Taking its title from the famed Pacific Ocean archipelago, where evolutionary scientist Charles Darwin, and later the National Geographic Society, introduced the world to the islands’ unique populations of flora and fauna, Galapagos presents a confusion of human and natural forms in an effort to activate narrative, our desire to extract a story from life’s seemingly disparate array of gestures and events.
“Thematically, I’m inspired by the fi gure and by the idea of play and mischief,” writes McMillan in his artist’s statement. “The contrast between the nice and the not so nice informs much of my work, but rather than presenting a harsh vision of the world, I prefer nuanced misdirection and humour when dealing with unpleasantness.”

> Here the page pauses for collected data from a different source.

{"compound": "Hf3C2N", "system": "(001) film, about 14 Å thick, with B for the outermost C", "method": "optB88-vdW", "density of electronic states g(E) within roughly 0.2 eV on either side of the Fermi level [states/eV per atom]": 0.318}
{"compound": "TaMoS4", "space_group": "Pmmn, #59", "system": "two-dimensional crystal, 2 layers", "method": "LDA", "density of electronic states g(E) within roughly 0.2 eV on either side of the Fermi level [states/eV per atom]": 0.453}
{"compound": "LuIn3", "space_group": "Pm-3m, #221", "method": "PBEsol", "density of electronic states g(E) within roughly 0.2 eV on either side of the Fermi level [states/eV per atom]": 0.421}
{"compound": "α-Sn", "system": "(110) slab, 14.1 Å film, hydrogen-capped", "method": "PBE", "remark": "doubtful", "density of electronic states g(E) within roughly 0.2 eV on either side of the Fermi level [states/eV per atom]": 0.015}
{"compound": "L11 PtCu", "space_group": "R-3m", "method": "r2SCAN", "density of electronic states g(E) within roughly 0.2 eV on either side of the Fermi level [states/eV per atom]": 0.394, "mean Fermi speed [10⁵ m/s]": 7.916}
{"compound": "fcc Ir", "space_group": "Fm-3m, #225", "system": "(001) slab, 7.7 Å film", "method": "AM05", "density of electronic states g(E) within roughly 0.2 eV on either side of the Fermi level [states/eV per atom]": 1.525}
{"compound": "TaWSi4", "space_group": "Cmmm, #65", "system": "(010) slab, 8.0 Å film", "method": "optB86b-vdW", "density of electronic states g(E) within roughly 0.2 eV on either side of the Fermi level [states/eV per atom]": 0.383}
{"compound": "TaSnTe4", "space_group": "P2/m", "system": "sheet, 2 layers", "method": "vdW-DF-cx", "density of electronic states g(E) within roughly 0.2 eV on either side of the Fermi level [states/eV per atom]": 0.328}
{"compound": "CoRu", "space_group": "Cmcm, #63", "system": "(001) slab, 7.8 Å film", "method": "PBEsol", "density of electronic states g(E) within roughly 0.2 eV on either side of the Fermi level [states/eV per atom]": 1.484, "spin polarisation of the electronic states near the Fermi level [%]": -5.68, "largest local magnetic moment (spin contribution) [Bohr magnetons]": 1.331}
{"compound": "PdSn", "system": "slab model of the (010) surface, about 8 Å thick, with Au for the outermost Pd", "method": "LDA", "density of electronic states g(E) within roughly 0.2 eV on either side of the Fermi level [states/eV per atom]": 0.417}
{"compound": "LaIrGe3", "space_group": "I4mm, #107", "method": "r2SCAN", "density of electronic states g(E) within roughly 0.2 eV on either side of the Fermi level [states/eV per atom]": 0.275}
{"compound": "MgMn2Ir", "space_group": "Ama2, #40", "system": "(100) slab, 9.0 Å film", "method": "PBE", "remark": "not the ground state", "density of electronic states g(E) within roughly 0.2 eV on either side of the Fermi level [states/eV per atom]": 0.987, "spin polarisation of the electronic states near the Fermi level [%]": -17.13, "largest local magnetic moment (spin contribution) [Bohr magnetons]": 3.783}
{"compound": "Ba2PtAuAs2", "space_group": "P-6m2", "system": "(11-20) surface, 4.4 Å film", "method": "PBEsol", "density of electronic states g(E) within roughly 0.2 eV on either side of the Fermi level [states/eV per atom]": 0.381}
{"compound": "L12 Ni3Ga", "system": "(111) slab, 6.2 Å film", "method": "PBE", "density of electronic states g(E) within roughly 0.2 eV on either side of the Fermi level [states/eV per atom]": 1.081, "spin polarisation of the electronic states near the Fermi level [%]": -49.57, "largest local magnetic moment (spin contribution) [Bohr magnetons]": 0.348}
{"compound": "CuScAsCl", "space_group": "R3m", "system": "sheet, 1 layer", "method": "optB88-vdW", "density of electronic states g(E) within roughly 0.2 eV on either side of the Fermi level [states/eV per atom]": 0.990}
{"compound": "BeCoNiGe", "space_group": "F-43m, #216", "system": "(110) slab, 3.9 Å film", "method": "PBE", "density of electronic states g(E) within roughly 0.2 eV on either side of the Fermi level [states/eV per atom]": 0.591, "largest local magnetic moment (spin contribution) [Bohr magnetons]": 0.002}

DFT results

[PBE] quartz-type germanium dioxide(0001), 5.8 Å film: mean distance to the nearest neighbour = 1.711 Å, distance between the film's outermost nuclei = 5.108 Å, shortest distance between two atoms = 1.639 Å
[optB88-vdW] L12 trinickel aluminide(111), 8.1 Å film (remark: doubtful: it includes the strain energy of another functional's geometry): surface energy = 2.22 J/m2
[PBEsol] Ge2S3Se, sheet: lattice constant a = 3.441 Å, lattice constant b = 5.946 Å, height between the outermost atoms = 2.925 Å
[r2SCAN] Cu2InScO4(11-20) in P-3m1, no. 164, 8.1 Å film: surface energy = 1.13 J/m2
[PBE] Sc2InAlO6 in R3, W substituting for In, 1 in 4: lattice constant a = 5.271 Å, lattice constant c = 14.13 Å, mean distance from the doped site to its 6 nearest neighbours = 2.131 Å, change in volume per atom = -0.815 %
[revPBE] ordered Zr0.5Ti0.5O2 in I41/amd, no. 141 (remark: doubtful: it includes the strain energy of another functional's geometry): formation energy = -3.00 eV/atom [lab value: ZrTiO4 (alloy, Pbcn): formation enthalpy = -2024 kJ/mol, or -3.497 eV/atom (298 K, oxide-melt solution calorimetry)]
[PBE] zinc-blende copper(I) chloride(110) in F-43m, no. 216, 5.7 Å film: surface energy = -0.07 J/m2
[LDA] germanium carbide in P63/mmc, no. 194, 2D form, 4 layers: cleavage energy = 0.21 J/m2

{"compound": "SeO2Cl2", "space_group": "Fdd2", "method": "r2SCAN+D3(BJ)", "remark": "doubtful", "hole conductivity effective mass (directional harmonic mean) [mₑ]": 3.309}
{"compound": "Sc2ZrPd", "space_group": "P4/mmm", "system": "+0.5% biaxial strain in the (001) plane", "method": "r²SCAN", "remark": "doubtful: the average over energy may be far from the value at the Fermi level itself, and can even change the other way", "density of states within about 0.2 eV of the Fermi energy [states/eV per atom]": 1.063}
{"compound": "LaYFe2CSi2", "space_group": "Cm", "system": "+2.4% uniaxial strain along [010]", "method": "r²SCAN", "cell volume per atom [Å3/atom]": 16.6}
{"compound": "C5H10CdN4O4S2", "space_group": "P212121", "method": "r2SCAN+D4", "remark": "doubtful: the cell isn't fully relaxed", "electron band mass [mₑ]": 4.08}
Calculated properties

We ran r2SCAN on Al2 Mo3 Nb3 (Pmm2, #25) (no spin) and found that its density is 7.95 g/cm³, its cohesive energy is 5.66 eV/atom and its states at Fermi level is 0.933 per eV per atom.
We ran r2SCAN on C5 Hf4 Zr1 (I4/m, #87) and found that its density is 11.40 g/cm³, its energy above competing phases is 3 meV/atom, its cohesive energy is 7.99 eV/atom and its states at Fermi level is 0.12 per eV per atom.
We ran r2SCAN+rVV10 on CdI2-type TiTe<sub>2</sub> and found that its density is 6.14 g/cm³, its energy above competing phases is -35 meV/atom, its cohesive energy is 4.14 eV/atom and its states at Fermi level is 0.42 per eV per atom. In experiments on it, the density is 6.26 g/cm³ (CdI2 type, X-ray diffraction) and the cohesive energy is 3.84 eV per atom (heats of formation).
When scheelite-type AgReO<sub>4</sub> is calculated with r2SCAN, the density is 7.12 g/cm³, the energy above competing phases is -147 meV/atom and the cohesive energy is 4.99 eV/atom. In experiments on it, the density is 7.05 g/cm³ (298 K).
We ran r2SCAN on L10 PdCd and found that its density is 10.74 g/cm³, its energy above competing phases is -51 meV/atom, its cohesive energy is 3.04 eV/atom and its states at Fermi level is 0.24 per eV per atom.
When Mg1 Pr2 Sb4 (P-4m2, #115) is calculated with r2SCAN+rVV10, the density is 6.32 g/cm³, the energy above competing phases is 23 meV/atom and the states at Fermi level is 0.25 per eV per atom.
We ran r2SCAN on Cd1 Mg2 Se4 Zn1 (I-42m, #121) and found that its density is 4.34 g/cm³, its energy above competing phases is 10 meV/atom and its cohesive energy is 3.14 eV/atom.
When C1 Si1 Ti1 V1 (P-3m1, #164) is calculated with r2SCAN, the density is 4.80 g/cm³, the energy above competing phases is 67 meV/atom, the cohesive energy is 6.13 eV/atom and the states at Fermi level is 0.38 per eV per atom.
We ran r2SCAN on La2SbN (P4/nmm) and found that its density is 6.31 g/cm³, its energy above competing phases is -37 meV/atom, its cohesive energy is 5.39 eV/atom and its states at Fermi level is 0.04 per eV per atom.
We ran r2SCAN on As2 Cu1 Ge1 (I-42d, #122) and found that its density is 5.58 g/cm³, its energy above competing phases is 31 meV/atom, its cohesive energy is 3.39 eV/atom and its states at Fermi level is 0.51 per eV per atom.
When Nd1 Rh3 Si2 (Imma, #74) is calculated with r2SCAN, the density is 8.73 g/cm³, the energy above competing phases is -46 meV/atom and the states at Fermi level is 0.16 per eV per atom.
We ran r2SCAN on B90 Lu1 Ta44 (C2/m, #12) (no spin) and found that its density is 12.26 g/cm³, its cohesive energy is 7.44 eV/atom and its states at Fermi level is 0.295 per eV per atom.
We ran PBEsol on Al1 Mg1 Si1 (Pnma, #62) and found that its density is 2.51 g/cm³, its energy above competing phases is 11 meV/atom and its states at Fermi level is 0.28 per eV per atom.
When Ta5Ga2C3 (R-3m) is calculated with r2SCAN, the density is 13.26 g/cm³, the energy above competing phases is 0 meV/atom, the cohesive energy is 7.41 eV/atom and the states at Fermi level is 0.20 per eV per atom.
We ran r2SCAN+U on LiMo2O4 (Imma) and found that its density is 5.24 g/cm³ and its energy above competing phases is 33 meV/atom.
When Ir1 Sb1 Se4 (P2<sub>1</sub>/m, #11) is calculated with r2SCAN+rVV10, the density is 6.74 g/cm³, the energy above competing phases is 174 meV/atom, the cohesive energy is 3.69 eV/atom and the states at Fermi level is 0.29 per eV per atom.
We ran r2SCAN0 on AgMg15Si8O32 (C2/m) and found that its density is 3.85 g/cm³ and its energy above competing phases is 76 meV/atom.
We ran r2SCAN on Ga2 La5 Sb2 (Cmce, #64) and found that its density is 6.24 g/cm³, its energy above competing phases is 8 meV/atom, its cohesive energy is 4.38 eV/atom and its states at Fermi level is 0.84 per eV per atom.
When C4 Ga4 Si1 (P6<sub>3</sub>mc, #186) is calculated with r2SCAN, the density is 5.50 g/cm³, the energy above competing phases is 426 meV/atom and the cohesive energy is 4.80 eV/atom.
When TiAl4C4 (P-3m1) is calculated with r2SCAN, the density is 3.39 g/cm³, the energy above competing phases is 50 meV/atom, the cohesive energy is 5.84 eV/atom and the states at Fermi level is 0.14 per eV per atom.
When Hf4Zr3N8 (C2/m) is calculated with r2SCAN, the density is 9.83 g/cm³, the energy above competing phases is 32 meV/atom, the cohesive energy is 7.28 eV/atom and the states at Fermi level is 0.21 per eV per atom.
When CaIn2Se4 (R-3m) is calculated with r2SCAN+rVV10, the density is 4.77 g/cm³, the energy above competing phases is 32 meV/atom and the cohesive energy is 3.72 eV/atom.
When ThMoSn2 (Pnma) is calculated with r2SCAN+rVV10, the density is 9.60 g/cm³, the energy above competing phases is 314 meV/atom, the cohesive energy is 4.97 eV/atom and the states at Fermi level is 0.78 per eV per atom.
When Ce3 Si4 (Immm, #71) is calculated with r2SCAN, the density is 5.61 g/cm³, the energy above competing phases is -18 meV/atom, the cohesive energy is 5.12 eV/atom and the states at Fermi level is 0.70 per eV per atom.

{"compound": "amorphous InGaZnO4 of low density (5.24 g/cm³)", "system": "O atom (bonded to 2 In and 1 Ga at 1.83 to 2.13 Å) (the higher in coupling of 2 such), defect-free, quenched sample 1", "method": "r²SCAN", "remark": "such values missed their lab check; a learned potential made the glass", "¹⁷O QCC (C_Q) [MHz]": 4.71, "electric field gradient asymmetry parameter": 0.34}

| crystal | space group | theory | remark | E<sub>f</sub> [eV per atom] |
|---|---|---|---|---|
| Zn5SSe2Te2 | I-4m2 | r2SCAN meta-GGA | - | -0.73 |
| BaVNiP2 | I-4m2 | HSE06 hybrid DFT | doubtful: it includes the strain energy of another functional's geometry | -1.04 |
| monoclinic S6 Sn1 Sr5 | C2/m | DFT-LDA | doubtful: it includes the strain energy of another functional's geometry | -2.12 |
| orthorhombic Ag2 S1 Sr1 Te1 | Cmcm | HSE06 hybrid DFT | - | -0.85 |
| rhombohedral Ni1 Ru1 Si3 W1 | R3m | r2SCAN meta-GGA | - | -0.17 |
| tetragonal Mg1 Zn2 Zr1 | P4/mmm | DFT (PBEsol) | - | -0.20 |
| rhombohedral Co6 Nb6 Ta1 | R-3m | DFT (PBEsol) | - | -0.24 |
| CaTi2O4 | Cmcm | HSE06 hybrid DFT | - | -3.07 |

Accompanying the exhibition is McMillan’s Galapagos Field Notes. In “Day 10 – Somnolents,” he writes: “Upon our return from today’s excursion in which we had come upon many perplexing scenes of native activity, the Captain informed me there was to be a festive cookout dinner. Within short order, our guide Olpar and some kitchen crew had erected the large solar reflector grill. Soon they were prodding at large colourful native vegetables with long rods, turning them in the scorching heat.”